Dumestre was born on May 5, 1968, in Saint-Germain-en-Laye in the western suburbs of Paris. He divided his university education between guitar studies at the École Normale de Musique de Paris and art history courses at the École du Louvre. After completing these programs, he became committed to early music and undertook courses in lute, theorbo, and Baroque guitar, studying at the Conservatoire de Toulouse with Rolf Lislevand and also working with Eugène Ferré and Hopkinson Smith. In 1998, he founded Le Poème Harmonique, of which he remains leader and artistic director. Often, with Dumestre himself as part of the continuo group, the ensemble mounted productions of such little-known works as Lully's Cadmus et Hermione and Cavalli's L'Egisto. Dumestre's varied talents on stringed instruments have put him in demand among other historically oriented Baroque ensembles, including Le Concert des Nations, the Ricercar Consort, and La Simphonie du Marais.

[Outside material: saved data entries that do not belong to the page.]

First-principles data

Within r²SCAN, orthorhombic yttrium manganese aluminum sulfide (YMnAlS4) (space group Imma, orthorhombic) is found to have an Y 4d PDOS per atom integrated over occupied states of 1.8, a Mn 3d PDOS per atom integrated over occupied states of 5.3, a mean energy of the filled manganese 3d states measured from the valence band edge of -2.82 eV, an Al 3p PDOS per atom integrated over occupied states of 1.5, a S 3p PDOS per atom integrated over occupied states of 4.9 and a mean energy of the filled sulfur 3p states measured from the valence band edge of -2.91 eV.
Within r²SCAN, orthorhombic Ca-Zn-Sn compound Ca2Zn5Sn (space group Cmcm, orthorhombic) is found to have a Zn 3d PDOS per atom integrated over occupied states of 10, a zinc 3d band centre (filled states only, Fermi level at zero) of -7.40 eV, a Sn 5s PDOS per atom integrated over occupied states of 1.7, a tin 5s band centre (filled states only, Fermi level at zero) of -7.32 eV, a Sn 5p PDOS per atom integrated over occupied states of 4.1 and a tin 5p band centre (filled states only, Fermi level at zero) of -2.02 eV.
monoclinic cesium gold telluride (CsAuTe3) (space group C2/c, monoclinic) was studied in r2SCAN+rVV10, where its Te 5p PDOS per atom integrated over occupied states equals 4.3 and its mean energy of the filled tellurium 5p states measured from the valence band edge equals -2.38 eV.
Within r²SCAN, orthorhombic Sc-Mn-Pt compound ScMn3Pt4 (space group Pmma, orthorhombic) is found to have a Sc 3d PDOS per atom integrated over occupied states of 1.9, a scandium 3d band centre (filled states only, Fermi level at zero) of -3.05 eV, a Mn 3d PDOS per atom integrated over occupied states of 5.5, a manganese 3d band centre (filled states only, Fermi level at zero) of -3.29 eV, a Pt 5d PDOS per atom integrated over occupied states of 9.1 and a platinum 5d band centre (filled states only, Fermi level at zero) of -3.59 eV.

{"formula": "decomposition of adsorbed CH2C(C)O to adsorbed CH2 and adsorbed CCO on the Ru(0001) surface", "xc": "rev-vdW-DF2", "remark": "this method missed its lab check", "intrinsic activation energy of the surface step, from the adsorbed reactant [eV]": 0.54}
{"formula": "decomposition of surface-bound BOH to surface-bound OH and boron adatom on Mo(111)", "xc": "RPBE//rev-vdW-DF2", "intrinsic activation energy of the surface step, from the adsorbed reactant [eV]": 0.75}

Calculated properties

We ran DD-RSH-CAM with spin-orbit coupling on Ag<sub>3</sub>InF<sub>6</sub> (R-3, #148) and found that its computed DD-RSH-CAM E<sub>g</sub>(min. direct) − E<sub>g</sub>(fundamental) is 0.04 eV.
We ran r²SCAN on AgCr<sub>2</sub>F<sub>7</sub> (Imma, #74) and found that its net magnetization is 0.0 Bohr magnetons per atom.
We ran r²SCAN on red lead(210) (Pbam, #55) and found that its specific surface energy is 0.3 J m⁻².
We ran r²SCAN+rVV10 on La2PbSb3Se2 (C2/m) and found that its formation enthalpy is -1.2 eV/atom.
We ran LDA on Sr<sub>4</sub>PtBO<sub>3</sub>N (P4/nmm, #129) and found that its formation enthalpy is -2.3 eV/atom.
When ZrSiSb(001) (P4/nmm, #129) is calculated with the study of adsorption in HSE06 (starting from r²SCAN's structures), the HSE06-calculated hydrogen adsorption energy ΔE_H is -0.23 eV.
We ran HSE06 on KLaMgTeO<sub>6</sub> (I-4, #82) and found that its computed electronic band gap is 4.5 eV.
We ran r²SCAN on W<sub>3</sub>TeS<sub>5</sub> (P31m, #157) and found that its theoretical density is 7.61 g/cc, its E<sub>hull</sub> (compound itself excluded from the hull) is 38 meV/atom and its cohesive energy of the solid is 5.28 eV/atom.
We ran r²SCAN+rVV10 on CsB<sub>2</sub>C<sub>4</sub>N (C2/c, #15) and found that its theoretical density is 3.09 g/cc, its E<sub>hull</sub> (compound itself excluded from the hull) is -9 meV/atom and its cohesive energy of the solid is 6.62 eV/atom.
When Na4CuCl5 (C2/m) is calculated with DD-r²SCANH with spin-orbit coupling, the computed electronic band gap is 7.0 eV.
When MgTiO3 (Ibca) is calculated with r²SCAN, the net magnetization is 0.0 Bohr magnetons per atom.
We ran r²SCAN on TcSi<sub>15</sub>N<sub>32</sub> (R-3, #148) and found that its shear modulus is 339 GPa and its E is 765 GPa.
When PbVBO<sub>5</sub> (P3<sub>1</sub>21, #152) is calculated with HSE06, the computed electronic band gap is 3.8 eV.
When Bi3SbSe6 (Pmc21) is calculated with HSE06, the computed electronic band gap is 1.4 eV.
When Ba<sub>2</sub>AuO<sub>3</sub> (Immm, #71) is calculated with r²SCAN+rVV10, the theoretical density is 7.93 g/cc, the E<sub>hull</sub> (compound itself excluded from the hull) is 56 meV/atom, the cohesive energy of the solid is 4.90 eV/atom and the total DOS at the Fermi energy is 0.07 per eV per atom.
When LiInSn<sub>2</sub>Sb<sub>4</sub> (I-42m, #121) is calculated with r²SCAN+rVV10, the formation enthalpy is -0.1 eV/atom.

DFT results

Formula  Space group  System  Theory  Calculated lowest direct bandgap [eV]  experiment
ScAlN2  R-3m  -  rVV10  2.606  -
TiCl4  P2/c  -2.4% biaxial strain in the (001) plane  DFT-HSE06  3.771  -
rock salt strontium selenide  -  -  GW (G0W0@PBE)  4.194  smallest direct gap = 4.47 eV (NaCl type, single crystal, 2 K, direct gap at X point)
H4NF  P63mc  +1% biaxial strain in the (0001) plane, other dimensions held  HSE06@PBE  8.434  -
tetragonal rutile tin dioxide  -  [001] axis strained uniaxially by -1%  DFT (LDA)  1.154  unstrained SnO2 (P42/mnm): band gap = 3.6 eV (bulk)
perovskite cesium calcium fluoride  -  -  SCAN  8.002  -
trigonal MgHgZnS3  #156  -0.8% (0001) biaxial strain  GW (G0W0@PBE)  1.603  -
ZrSSe  -  sheet  HSEsol  1.928  -
orthorhombic BaPbTi2O6  #25  -  GW (G0W0@PBE)  3.857  -
tetragonal sodium hydrosulfide (NaSH)  #129  -  PBE0@PBE  5.136  -
27R-silicon carbide  -  -  DFT-PBEsol  3.074  SiC (3C, F-43m): smallest direct gap = 6.0 eV (298 K)
cubic double perovskite Sr2ZnMoO6  -  -  LDA (VWN)  2.257  -
orthorhombic InGaAs2  #39  ε = -1.5% along [001], all other strain components zero  DFT-r2SCAN  0.478  Ga0.5In0.5As (alloy, F-43m): band gap = 0.72 eV (polycrystal, 300 K, direct, n = 5e16 to 2.5e18 cm-3, photoconductivity)
YLaSi2O7  C2  -  HSE06@PBE  6.754  -
ScBi2GaO6  R3  -1.5% uniaxial strain along [0001], other dimensions held  revPBE  3.173  -
rhombohedral InGa2Al2N5  #160  ε = +3% along [1-100], all other strain components zero  DFT-PBEsol  0.882  -
Mn2P2S3Se3  Cm  -1.5% biaxial strain in the (001) plane, other dimensions held  DFT (LDA)  0.600  -
monoclinic InGa3Se4  #8  (100)-plane biaxial strain: +1.6%, cell clamped out of plane  HSE06@PBE  1.090  -
tetragonal yttrium tantalate (YTaO4)  #115  external pressure of 2.5 GPa  DFT-PBE  2.726  YTaO4 (C2/c) at ambient pressure: band gap = 5.0 eV (transmittance)
Na3ZnYSe4  P-43m  -  HSE06@PBE  2.512  -
hexagonal LiBaP  #189  -  HSE06@PBE  1.456  -
cubic zirconia  -  -  HSE06@PBE  5.651  ZrO2 (monoclinic, P21/c): smallest direct gap = 5.3 eV (electron energy loss spectroscopy)
wurtzite aluminum nitride  #186  -  r²SCANh  5.528  band gap = 6.23 eV (wurtzite, direct)
trigonal GeSi2  #164  +3.6% (0001) biaxial strain  GW (G0W0@PBE)  0.867  -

monoclinic FeNi5 in C2/m by r2SCAN -> elastic constant C11 377 GPa, elastic constant C12 149 GPa, elastic constant C13 113 GPa, elastic constant C22 358 GPa, elastic constant C23 117 GPa, elastic constant C33 408 GPa
monoclinic Bi2GaO5 in C2/c by r2SCAN -> elastic constant C44 47.5 GPa, elastic constant C55 43.6 GPa, elastic constant C66 25.0 GPa, elastic constant C15 -1.5 GPa, elastic constant C25 3.6 GPa, elastic constant C35 25.1 GPa
orthorhombic InSn2Te3 in Immm by r2SCAN+rVV10 -> elastic constant C44 12.5 GPa, elastic constant C55 45.3 GPa, elastic constant C66 12.3 GPa
triclinic CaAl2SiO6 in P1 by r2SCAN -> elastic constant C45 3.1 GPa, elastic constant C46 22.9 GPa, elastic constant C56 -6.9 GPa
La4Pd2Sn5 in C2/m by r2SCAN -> elastic constant C46 5.2 GPa
hexagonal Sc3IrCu2Al3 in P-62m by r2SCAN -> elastic constant C11 148 GPa, elastic constant C12 91.3 GPa, elastic constant C13 91.8 GPa, elastic constant C33 174 GPa, elastic constant C44 65.6 GPa
La2MnIr3Si4 in P-4m2 by r2SCAN -> elastic constant C11 205 GPa, elastic constant C12 116 GPa, elastic constant C13 115 GPa, elastic constant C33 220 GPa, elastic constant C44 77.5 GPa, elastic constant C66 36.5 GPa
cubic Ag2Zn2F7 in Fd-3m by r2SCAN -> elastic constant C11 136 GPa, elastic constant C12 82.7 GPa, elastic constant C44 23.5 GPa
Na5H7Se4O18 in P-1 by r2SCAN -> elastic constant C24 3.2 GPa, elastic constant C25 2.7 GPa, elastic constant C26 -2.4 GPa, elastic constant C34 1.3 GPa, elastic constant C35 4.2 GPa, elastic constant C36 1.5 GPa
monoclinic RbH2PO4 in P2_1/c by r2SCAN -> elastic constant C46 -1.8 GPa
triclinic C11H17NO9Zn in P1 by r2SCAN+rVV10 -> elastic constant C44 11.9 GPa, elastic constant C55 6.8 GPa, elastic constant C66 11.3 GPa, elastic constant C14 -2.1 GPa, elastic constant C15 2.5 GPa, elastic constant C16 -1.0 GPa
orthorhombic NiIr3 in Imm2 by r2SCAN -> elastic constant C44 96.2 GPa, elastic constant C55 171 GPa, elastic constant C66 97.9 GPa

Crystal; Space group; Theory; Result
AgTe2; P-3m1, no. 164; r2SCAN+rVV10; "flat-surface solar absorptance 16 %; plasmonic figure of merit −ε′/ε″ at 633 nm 2.08; reflectance at 633 nm 85 %; daylight transmittance at a film thickness of 10 nm 29 %; reflectance contrast between polarisations at 633 nm 6 points; avg. imaginary dielectric constant from band-to-band transitions (800–2500 nm) 47.0"
MnP-type RhSb; -; r2SCAN+rVV10; "flat-surface solar absorptance 50 %; plasmonic figure of merit −ε′/ε″ at 633 nm 0.00; reflectance at 633 nm 52 %; daylight transmittance at a film thickness of 10 nm 24 %; reflectance contrast between polarisations at 633 nm 16 points; avg. imaginary dielectric constant from band-to-band transitions (800–2500 nm) 20.1"
CaMgZn4; F-43m, no. 216; r2SCAN meta-GGA; "flat-surface solar absorptance 24 %; plasmonic figure of merit −ε′/ε″ at 300 nm 1.32; reflectance at 300 nm 66 %; daylight transmittance at a film thickness of 10 nm 14 %; reflectance contrast between polarisations at 300 nm 0 points"
SrCaInN; P4/nmm; r2SCAN+rVV10; "flat-surface solar absorptance 47 %; plasmonic figure of merit −ε′/ε″ at 1064 nm 0.00; reflectance at 1064 nm 53 %; daylight transmittance at a film thickness of 10 nm 24 %; reflectance contrast between polarisations at 1064 nm 18 points; ratio of the two largest principal plasma energies (smaller/larger) 1"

| Formula | Symmetry | Functional | Remark | Mixing energy relative to Nb₃B₂ and Nb₃C₂ in the P4/mbm structure [meV/atom] |
|---|---|---|---|---|
| Nb3BC | Pmc21 | optB88-vdW | doubtful: it includes the strain energy of another functional's geometry | 4.023 |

Simulation summary

* hydroxylated monoclinic ZrO2(001), with 7.5 bridging OH per nm²: r²SCAN ΔSCF on r²SCAN+rVV10 geometries (remark: its lab check passed, but had no case like this; its calibration, in a metal, may not carry over) Zr 3d5/2 core-electron binding energy (CEBE) in the slab interior at ~5 Å depth, referred to vacuum and anchored to one measured line 186.62 eV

Calculations on trigonal strontium disilicide (P-3m1, #164) with WC (remark: doubtful: it includes the strain energy of another functional's geometry) yield an energy relative to the I41/amd phase of 12.93 meV/atom.
With DFT (LDA), we obtain for InPO4 (I-4) (remark: doubtful: it includes the strain energy of another functional's geometry) an energy relative to the I41/amd phase of 110.1 meV/atom.
With EAM (force field), we obtain for orthorhombic CuAu (Pmma, #51) an energy relative to the I41/amd phase of 1.89 meV/atom.
Calculations on tetragonal yttrium orthovanadate (P4/nbm, #125) with PET-OMat-S (machine-learned potential) yield an energy relative to the I41/amd phase of 87.65 meV/atom.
First-principles data

With RPBE, we obtain for SiH₃Cl(ads) on clean Mo(110) (molecularly adsorbed at 0.89 per nm²) (remark: at best metastable, as a reacted form is lower in r2SCAN+rVV10) a min. d(Si–Mo), adsorbate Si to surface Mo of 2.52 angstrom.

Computed values

Within HSE06, W3VC2N2 (#166) is found to have a calculated band gap of 0.00 eV.
TiReSn2S8 (C2/m) was studied in HSE06, where its calculated band gap equals 0.00 eV.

As leader of Le Poème Harmonique, Dumestre has issued more than 20 albums on the Alpha label, including not only French and Italian Baroque music but also a collaboration with contemporary accordion and bandoneón player Daniel Brel, Quatre chemins de mélancolie. Dumestre has also led performances and several recordings of French Baroque choral music, including a recording of Te Deum settings by Lully and Marc-Antoine Charpentier (2014), the Miserere of Louis-Nicolas Clérambault and Couperin's Leçons des Ténèbres (2015), and Pergolesi's Stabat Mater along with other Marian works from Naples (2015). In 2021, Dumestre and Le Poème Harmonique, under the auspices of Versailles castle, issued a recording of Lully's Cadmus et Hermione. His recordings have won major prizes, including the Diapason d'Or and the Choc du Monde de la Musique. Dumestre was named Chevaliers des Arts et des Lettres by the government of France in 2004.